The reality is there is very little mass below the 10cm point of a standard manufactured racquet. It is a hollow graphite shaft with a plastic bumper, usually the reinforcement in the handle finishes before the end. However, if you start adding weight to a raquets handle in the form of descent amount of lead, 10g+ or silicon filling the handle the hole SW calculation becomes pointless as it does not correspond to reality.
Swing weight does not represent reality because it picks a pivot that is significantly incorrect. Swing weight would be more accurate to measure at 45cm away from the butt rather than -10cm. The 55cm would make a lot of difference as it's Massx
Distance^2 and represent something more functional.
I maybe wrong but my recollection of Swing Weight is that it appeared when Babolat brought out their RDC machine which I first saw around 1992. At that point no one mentioned SW as a racquet's characteristic as it effectively quantifies balance & mass into one number. The RDC machine was designed to match racquet's, not represent a playing stroke. SW was never meant to be used as a racquet's qualitative representation of play-ability, weight, balance and stiffness are all that's needed. I might be wrong as it's be a long time since I used a RDC machine but when I last used one to work out SW you need to first measure, weight, balance and then it determined inertia a a force applied to swing, thus calculating SW.

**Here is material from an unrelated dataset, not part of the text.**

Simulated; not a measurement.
{"material": "P4mm PbTiO₃(100) on Fm-3m SrO(100)", "family": "junctions of semiconductors and insulators", "design": {"substrate": "SrO", "film": "PbTiO3", "fit": 1}, "method": "One abrupt interface between two stoichiometric slabs in vacuum, at 0 K, with the film strained to the substrate. Indices are on the axes of each space group's standard setting. Each crystal was relaxed beforehand in r²SCAN+rVV10 in VASP. The learned potential PET-MAD ranked its faces and endings, and with D3 chose the arrangement, and but for magnetic metals and some other magnets set the film's thinning and inner displacements and each slab's far face, which DFT holds as they are. r²SCAN+rVV10 in our DFT code (PAW, 480 eV, dipole correction) relaxed up to 6 Å on each side of the interface, and the same atoms of each slab alone, for up to three pairs of endings. The values are those of the pair with the highest work of separation less the cost of its two cuts, which is the potential's less what the bare slabs gain in DFT. Band edges are those of the unstrained bulk crystals in HSE06, plus any spin–orbit shift from r²SCAN in VASP, lined up by the atoms' potentials in each slab's middle, and followed to the interface along any field there.", "check_against_measurements": {"summary": "The valence offsets were compared with published measurements on 103 pairs, whatever face was measured, and the conduction offsets on 40, many of them derived from measured gaps. They were 0.91 and 0.93 eV off (root mean square). Half of the valence offsets were within 0.38 eV, but 19 missed by over 1 eV, and the worst by 3.9 eV. Sorted afterwards, those with a face that is said to be made neutral by a partly filled plane, or with a warning of a field, did no better than predicting no change, and those with a gap of over 6 eV were about 1.2 eV off. The work and the dipole are unchecked. About a fifth of the library was added after this comparison: most of its magnets, ordered alloys and semimetals, every crystal of over 24 atoms, and those with Pr, Nd or a noble gas.", "properties": {"valence offset": {"bar": "missed, with a mean error in a change of 0.92 eV, against a bar of 0.35 and 1.76 for predicting no change", "least_change_taken_as_resolved": "0.95 eV"}, "conduction offset": {"bar": "missed, with a mean error in a change of 0.70 eV, against a bar of 0.35 and 1.42 for predicting no change", "least_change_taken_as_resolved": "0.95 eV"}}}, "known_limit": "Our DFT code often warns that a k-mesh, which is shifted off Γ, lacks the crystal's symmetry. For 107 bulk crystals with that warning, the HSE06 gaps were within 0.1 eV of VASP's. Its effect on the slabs is untested.", "warnings": ["Nothing tests how far the two crystals would react in time, or whether this interface could be grown. Other faces, endings or oxygen contents can give very different values."], "caution": "Some of these results are doubtful; see the notes after them.", "substrate": {"formula": "SrO", "space_group": "Fm-3m", "lattice_lengths_A": [5.149, 5.149, 5.149], "face": "(100)", "cells_in_the_ending": 1, "outer_planes_before_relaxing": "SrO, SrO at 2.6 Å", "on_the_relaxed_bare_face": "each element's outermost atom lies at a depth of 0.0 Å for Sr and 0.1 Å for O", "hse06_gap_eV": 4.77, "r2scan_rvv10_gap_without_spin_orbit_coupling_eV": 3.75, "spin_orbit_coupling_included": true, "bare_ionisation_energy_eV": 4.81, "bare_electron_affinity_eV": 0.04}, "film": {"formula": "PbTiO3", "space_group": "P4mm", "lattice_lengths_A": [3.895, 3.895, 4.133], "face": "(100)", "cells_in_the_ending": 1, "outer_planes_before_relaxing": "TiO₂, PbO at 1.9 Å", "on_the_relaxed_bare_face": "each element's outermost atom lies at a depth of 0.0 Å for O, 0.2 Å for Ti and 1.6 Å for Pb", "note": "The lattice lengths are the unstrained crystal's, and the bare levels the strained film's.", "hse06_gap_eV": 2.86, "r2scan_rvv10_gap_without_spin_orbit_coupling_eV": 2.0, "spin_orbit_coupling_included": true, "bare_ionisation_energy_eV": 6.16, "bare_electron_affinity_eV": 3.3}, "fit": "4 cells of PbTiO₃(100) on 5 of SrO(100), with [001] along [01-3], in 66.3 Å² and 170 atoms; the film is strained by +4.5% and −1.5% in the plane and −1.2% along its normal", "values": {"valence_offset_eV": 1.33, "conduction_offset_eV": -0.59, "work_of_separation_J_per_m2": 1.21, "shortest_distance_across_A": 1.94, "interface_dipole_eV": 2.68, "alignment": "straddling (type I), with the lower conduction edge in PbTiO₃ and the higher valence edge in PbTiO₃"}, "standard_errors": {}, "definitions": {"valence_offset_eV": "The film's valence edge less the substrate's.", "conduction_offset_eV": "The film's conduction edge less the substrate's.", "work_of_separation_J_per_m2": "The energy to part the interface into two relaxed slabs, with the film still strained.", "shortest_distance_across_A": "The shortest distance between an atom of the substrate and one of the film.", "interface_dipole_eV": "How far joining raises the film's levels against the substrate's, from where a common vacuum level puts them."}, "search": ["the learned potential PET-MAD, with D3's dispersion, relaxed 32 placings of 2 pairs of endings, and has a work of separation of 1.25 J/m² for this one", "SrO ends, before relaxing and in one cell of its face, in SrO, SrO at 2.6 Å", "PbTiO₃ ends, before relaxing and in one cell of its face, in TiO₂, PbO at 1.9 Å"], "other_endings": ["in the same DFT with PbTiO₃ ending in PbO, TiO₂ at 1.9 Å, which ranks 0.64 J/m² behind: valence offset +0.38 eV, conduction offset −1.54 eV, dipole +0.79 eV and work of separation 0.58 J/m², with a bare ionisation energy of 5.23 eV for PbTiO₃ and Pb–O nearest across (its joined cell's furthest atom, of Pb, moved 0.52 Å; less sure, for a slab that may have changed form)"], "bonding": "shortest distance across 1.94 Å (Ti–O, the film's atom first); contacts within 1.17 times their covalent radii and 0.7 Å of both atoms' shortest: Ti–O 4.5 per nm² at 1.94–2.09 Å, O–Sr 13.6 per nm² at 2.41–2.95 Å, Ti–Sr 1.5 per nm² at 3.12 Å", "structure": {"cell_A": [[3.641, 7.282, 0.0], [-7.282, 3.641, 0.0], [0.0, 0.0, 50.4]], "symbols": "Sr O Sr O Sr O Sr O Sr O Sr O Sr O Sr O Sr O Sr O Sr O Sr O Sr O Sr O Sr O Sr O Sr O Sr O Sr O Sr O Sr O Sr O Sr O Sr O Sr O Sr O Sr O Sr O Sr O Sr O Sr O Sr O Sr O Sr O Sr O Pb O Ti O O Pb O Ti O O Pb O Ti O O Pb O Ti O O Pb O Ti O O Pb O Ti O O Pb O Ti O O Pb O Ti O O Pb O Ti O O Pb O Ti O O Pb O Ti O O Pb O Ti O O Pb O Ti O O Pb O Ti O O Pb O Ti O O Pb O Ti O O Pb O Ti O O Pb O Ti O O Pb O Ti O O Pb O Ti O O", "substrate_atoms": 70, "positions_from_the_learned_potential_A": [[-3.64, 3.64, 7.61], [-1.82, 5.46, 7.68], [-1.82, 5.46, 10.16], [-3.64, 3.64, 10.16], [-3.64, 3.64, 12.74], [-1.82, 5.46, 12.74], [-1.82, 5.46, 15.32], [-3.64, 3.64, 15.32], [-3.64, 3.64, 17.89], [-1.82, 5.46, 17.89], [-1.82, 5.54, 20.44], [-3.49, 3.69, 20.5], [-3.59, 3.95, 23.18], [-2.36, 6.08, 23.64], [-3.64, 7.28, 7.61], [-1.82, 9.1, 7.68], [-1.82, 9.1, 10.16], [-3.64, 7.28, 10.16], [-3.64, 7.28, 12.74], [-1.82, 9.1, 12.74], [-1.82, 9.1, 15.32], [-3.64, 7.28, 15.32], [-3.64, 7.28, 17.89], [-1.82, 9.1, 17.89], [-1.74, 9.09, 20.53], [-3.67, 7.34, 20.47], [-4.07, 7.49, 22.99], [-1.46, 9.34, 22.92], [3.64, 7.28, 7.61], [-5.46, 5.46, 7.68], [-5.46, 5.46, 10.16], [-0.0, 0.0, 10.16], [0.0, 0.0, 12.74], [-5.46, 5.46, 12.74], [-5.46, 5.46, 15.32], [0.0, 0.0, 15.32], [0.0, 0.0, 17.89], [-5.46, 5.46, 17.89], [-5.44, 5.4, 20.38], [3.59, 7.22, 20.5], [-6.97, 3.49, 23.17], [-5.46, 5.46, 22.72], [-0.0, 3.64, 7.61], [1.82, 5.46, 7.68], [1.82, 5.46, 10.16], [-0.0, 3.64, 10.16], [-0.0, 3.64, 12.74], [1.82, 5.46, 12.74], [1.82, 5.46, 15.32], [-0.0, 3.64, 15.32], [-0.0, 3.64, 17.89], [1.82, 5.46, 17.89], [1.76, 5.48, 20.39], [-0.05, 3.65, 20.46], [-0.08, 3.22, 22.92], [1.14, 5.12, 23.6], [-0.0, 7.28, 7.61], [-1.82, 1.82, 7.68], [-1.82, 1.82, 10.16], [-0.0, 7.28, 10.16], [-0.0, 7.28, 12.74], [-1.82, 1.82, 12.74], [-1.82, 1.82, 15.32], [-0.0, 7.28, 15.32], [-0.0, 7.28, 17.89], [-1.82, 1.82, 17.89], [-1.86, 1.74, 20.49], [0.02, 7.25, 20.4], [-0.17, 7.41, 23.75], [-1.48, 1.4, 23.46], [-5.94, 5.51, 42.72], [-2.59, 6.58, 42.79], [-2.93, 6.5, 40.97], [-3.51, 4.72, 40.94], [-4.45, 7.54, 40.94], [-5.82, 5.56, 38.95], [-2.59, 6.58, 38.98], [-2.93, 6.5, 37.08], [-3.54, 4.74, 37.08], [-4.46, 7.48, 37.08], [-5.79, 5.56, 35.15], [-2.6, 6.58, 35.15], [-2.93, 6.5, 33.23], [-3.54, 4.74, 33.23], [-4.46, 7.48, 33.23], [-5.79, 5.56, 31.31], [-2.6, 6.58, 31.31], [-2.97, 6.5, 29.39], [-3.56, 4.74, 29.43], [-4.49, 7.49, 29.4], [-5.79, 5.62, 27.09], [-2.6, 6.48, 27.51], [-2.8, 6.27, 25.53], [-3.6, 4.64, 25.61], [-4.32, 7.38, 25.44], [-4.12, 9.15, 42.72], [-4.41, 2.94, 42.79], [-4.75, 2.86, 40.97], [-1.69, 8.36, 40.94], [-6.27, 3.9, 40.94], [-4.0, 9.2, 38.95], [-4.41, 2.94, 38.98], [-4.75, 2.86, 37.08], [-1.72, 8.38, 37.08], [-6.28, 3.84, 37.08], [-3.97, 9.2, 35.15], [-4.42, 2.94, 35.15], [-4.75, 2.86, 33.23], [-1.72, 8.38, 33.23], [-6.28, 3.84, 33.23], [-3.97, 9.2, 31.31], [-4.42, 2.94, 31.31], [-4.83, 2.86, 29.46], [-1.77, 8.38, 29.44], [-6.34, 3.84, 29.41], [-3.95, 9.19, 27.27], [-4.5, 2.91, 27.57], [-4.79, 2.7, 25.82], [-1.75, 8.3, 25.66], [-6.25, 3.79, 25.47], [-2.3, 3.69, 42.72], [1.05, 4.76, 42.79], [0.71, 4.68, 40.97], [0.13, 2.9, 40.94], [-0.81, 5.72, 40.94], [-2.18, 3.74, 38.95], [1.06, 4.76, 38.98], [0.71, 4.68, 37.08], [0.1, 2.92, 37.08], [-0.82, 5.66, 37.08], [-2.15, 3.74, 35.15], [1.04, 4.76, 35.15], [0.71, 4.68, 33.23], [0.1, 2.92, 33.23], [-0.82, 5.66, 33.23], [-2.15, 3.74, 31.31], [1.04, 4.76, 31.31], [0.78, 4.62, 29.37], [0.1, 2.94, 29.4], [-0.77, 5.63, 29.35], [-2.12, 3.79, 27.63], [1.15, 4.73, 27.4], [0.79, 4.79, 25.47], [0.04, 3.06, 25.38], [-0.74, 5.71, 25.68], [-0.48, 7.33, 42.72], [-0.77, 1.12, 42.79], [-1.11, 1.04, 40.97], [1.95, 6.54, 40.94], [-2.63, 2.08, 40.94], [-0.36, 7.38, 38.95], [-0.76, 1.12, 38.98], [-1.11, 1.04, 37.08], [1.92, 6.56, 37.08], [-2.64, 2.02, 37.08], [-0.33, 7.38, 35.15], [-0.78, 1.12, 35.15], [-1.11, 1.04, 33.23], [1.92, 6.56, 33.23], [-2.64, 2.02, 33.23], [-0.33, 7.38, 31.31], [-0.78, 1.12, 31.31], [-1.08, 1.04, 29.34], [1.93, 6.6, 29.32], [-2.62, 2.04, 29.41], [-0.29, 7.28, 27.58], [-0.85, 1.32, 27.38], [-1.33, 1.28, 25.47], [1.87, 6.8, 25.55], [-2.94, 2.09, 25.49]], "relaxed_positions_A": [[-3.64, 3.64, 7.61], [-1.82, 5.46, 7.68], [-1.82, 5.46, 10.16], [-3.64, 3.64, 10.16], [-3.64, 3.64, 12.74], [-1.82, 5.46, 12.74], [-1.82, 5.46, 15.32], [-3.64, 3.64, 15.32], [-3.64, 3.64, 17.89], [-1.82, 5.46, 17.89], [-1.82, 5.53, 20.45], [-3.5, 3.69, 20.49], [-3.61, 3.93, 23.2], [-2.34, 6.06, 23.62], [-3.64, 7.28, 7.61], [-1.82, 9.1, 7.68], [-1.82, 9.1, 10.16], [-3.64, 7.28, 10.16], [-3.64, 7.28, 12.74], [-1.82, 9.1, 12.74], [-1.82, 9.1, 15.32], [-3.64, 7.28, 15.32], [-3.64, 7.28, 17.89], [-1.82, 9.1, 17.89], [-1.75, 9.1, 20.53], [-3.67, 7.33, 20.45], [-4.04, 7.48, 22.98], [-1.49, 9.34, 22.89], [3.64, 7.28, 7.61], [-5.46, 5.46, 7.68], [-5.46, 5.46, 10.16], [-0.0, 0.0, 10.16], [0.0, 0.0, 12.74], [-5.46, 5.46, 12.74], [-5.46, 5.46, 15.32], [0.0, 0.0, 15.32], [0.0, 0.0, 17.89], [-5.46, 5.46, 17.89], [-5.45, 5.39, 20.38], [3.59, 7.21, 20.48], [-7.0, 3.49, 23.19], [-5.46, 5.46, 22.72], [-0.0, 3.64, 7.61], [1.82, 5.46, 7.68], [1.82, 5.46, 10.16], [-0.0, 3.64, 10.16], [0.0, 3.64, 12.74], [1.82, 5.46, 12.74], [1.82, 5.46, 15.32], [0.0, 3.64, 15.32], [0.0, 3.64, 17.89], [1.82, 5.46, 17.89], [1.76, 5.48, 20.4], [-0.05, 3.66, 20.45], [-0.07, 3.25, 22.92], [1.19, 5.14, 23.58], [-0.0, 7.28, 7.61], [-1.82, 1.82, 7.68], [-1.82, 1.82, 10.16], [-0.0, 7.28, 10.16], [0.0, 7.28, 12.74], [-1.82, 1.82, 12.74], [-1.82, 1.82, 15.32], [0.0, 7.28, 15.32], [0.0, 7.28, 17.89], [-1.82, 1.82, 17.89], [-1.86, 1.73, 20.52], [0.01, 7.25, 20.38], [-0.15, 7.42, 23.74], [-1.5, 1.44, 23.39], [-5.93, 5.51, 42.71], [-2.58, 6.59, 42.78], [-2.91, 6.5, 40.96], [-3.5, 4.72, 40.93], [-4.43, 7.54, 40.94], [-5.8, 5.57, 38.94], [-2.57, 6.59, 38.98], [-2.91, 6.51, 37.07], [-3.53, 4.74, 37.07], [-4.45, 7.49, 37.07], [-5.77, 5.56, 35.15], [-2.59, 6.59, 35.15], [-2.91, 6.51, 33.22], [-3.53, 4.74, 33.22], [-4.45, 7.49, 33.22], [-5.77, 5.56, 31.3], [-2.59, 6.59, 31.3], [-2.95, 6.51, 29.38], [-3.55, 4.74, 29.42], [-4.47, 7.51, 29.38], [-5.75, 5.62, 27.05], [-2.57, 6.48, 27.5], [-2.78, 6.29, 25.52], [-3.58, 4.66, 25.62], [-4.31, 7.38, 25.44], [-4.11, 9.15, 42.71], [-4.4, 2.95, 42.78], [-4.73, 2.86, 40.96], [-1.68, 8.36, 40.93], [-6.25, 3.9, 40.94], [-3.98, 9.21, 38.94], [-4.39, 2.94, 38.98], [-4.73, 2.86, 37.07], [-1.71, 8.38, 37.07], [-6.27, 3.84, 37.07], [-3.95, 9.2, 35.15], [-4.41, 2.95, 35.15], [-4.73, 2.86, 33.22], [-1.71, 8.38, 33.22], [-6.27, 3.84, 33.22], [-3.95, 9.2, 31.3], [-4.41, 2.95, 31.3], [-4.81, 2.86, 29.45], [-1.75, 8.38, 29.42], [-6.33, 3.84, 29.39], [-3.94, 9.2, 27.32], [-4.47, 2.91, 27.56], [-4.79, 2.68, 25.81], [-1.75, 8.28, 25.64], [-6.21, 3.79, 25.44], [-2.29, 3.69, 42.71], [1.06, 4.77, 42.78], [0.73, 4.68, 40.96], [0.14, 2.9, 40.93], [-0.79, 5.72, 40.94], [-2.16, 3.75, 38.94], [1.07, 4.77, 38.98], [0.73, 4.69, 37.07], [0.11, 2.92, 37.07], [-0.81, 5.67, 37.07], [-2.13, 3.74, 35.15], [1.05, 4.77, 35.15], [0.73, 4.69, 33.22], [0.11, 2.92, 33.22], [-0.81, 5.67, 33.22], [-2.13, 3.74, 31.3], [1.05, 4.77, 31.3], [0.79, 4.62, 29.37], [0.11, 2.95, 29.38], [-0.76, 5.62, 29.34], [-2.11, 3.82, 27.61], [1.16, 4.74, 27.39], [0.83, 4.8, 25.45], [0.06, 3.07, 25.36], [-0.7, 5.72, 25.65], [-0.47, 7.33, 42.71], [-0.76, 1.13, 42.78], [-1.09, 1.04, 40.96], [1.96, 6.54, 40.93], [-2.61, 2.08, 40.94], [-0.34, 7.39, 38.94], [-0.75, 1.12, 38.98], [-1.09, 1.04, 37.07], [1.93, 6.56, 37.07], [-2.63, 2.02, 37.07], [-0.31, 7.38, 35.15], [-0.77, 1.13, 35.15], [-1.09, 1.04, 33.22], [1.93, 6.56, 33.22], [-2.63, 2.02, 33.22], [-0.31, 7.38, 31.3], [-0.77, 1.13, 31.3], [-1.06, 1.06, 29.34], [1.95, 6.62, 29.3], [-2.61, 2.04, 29.4], [-0.26, 7.27, 27.6], [-0.85, 1.33, 27.35], [-1.33, 1.31, 25.48], [1.9, 6.82, 25.51], [-2.95, 2.11, 25.43]], "largest_force_eV_per_A": 0.033}, "notes_on_the_results": {"warnings": ["In the joined cell, through much of the slab of PbTiO₃, some distances between neighbours have changed by about 0.3 Å beyond any strain, so it may no longer have the structure that is named."]}, "run_times": ["structure search with the learned potential PET-MAD and D3 (170 atoms): 326 s on 16 vCPUs (Intel Xeon).", "r²SCAN+rVV10 potentials and edges of a bulk crystal in our DFT code, 2 runs (2 to 5 atoms): 4 to 6 s each on 16 vCPUs (AMD EPYC, Intel Xeon).", "HSE06 band edges of a bulk crystal in our DFT code, 2 runs (2 to 5 atoms): 6 to 10 s each on 16 vCPUs (AMD EPYC, Intel Xeon).", "r²SCAN+rVV10 relaxation of a slab in our DFT code, 5 runs (70 to 170 atoms): 30 to 737 s each on 16 vCPUs (AMD EPYC, Intel Xeon).", "r²SCAN+rVV10 single point of a slab in our DFT code, 5 runs (70 to 170 atoms): 36 to 874 s each on 16 vCPUs (AMD EPYC, Intel Xeon)."]}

SW was meant for match pairing racquet's not numerically describing their play ability.
Anyway that's what my physics and engineering review determines. I could be wrong as I don't have all the information, but from the confusion about SW and it's play ability I think I'm close. I'm not indicating it's useless measurement, rather a measurement that still needs to be read in conjunction with at least to mass, balance and stiffness for any real world meaning.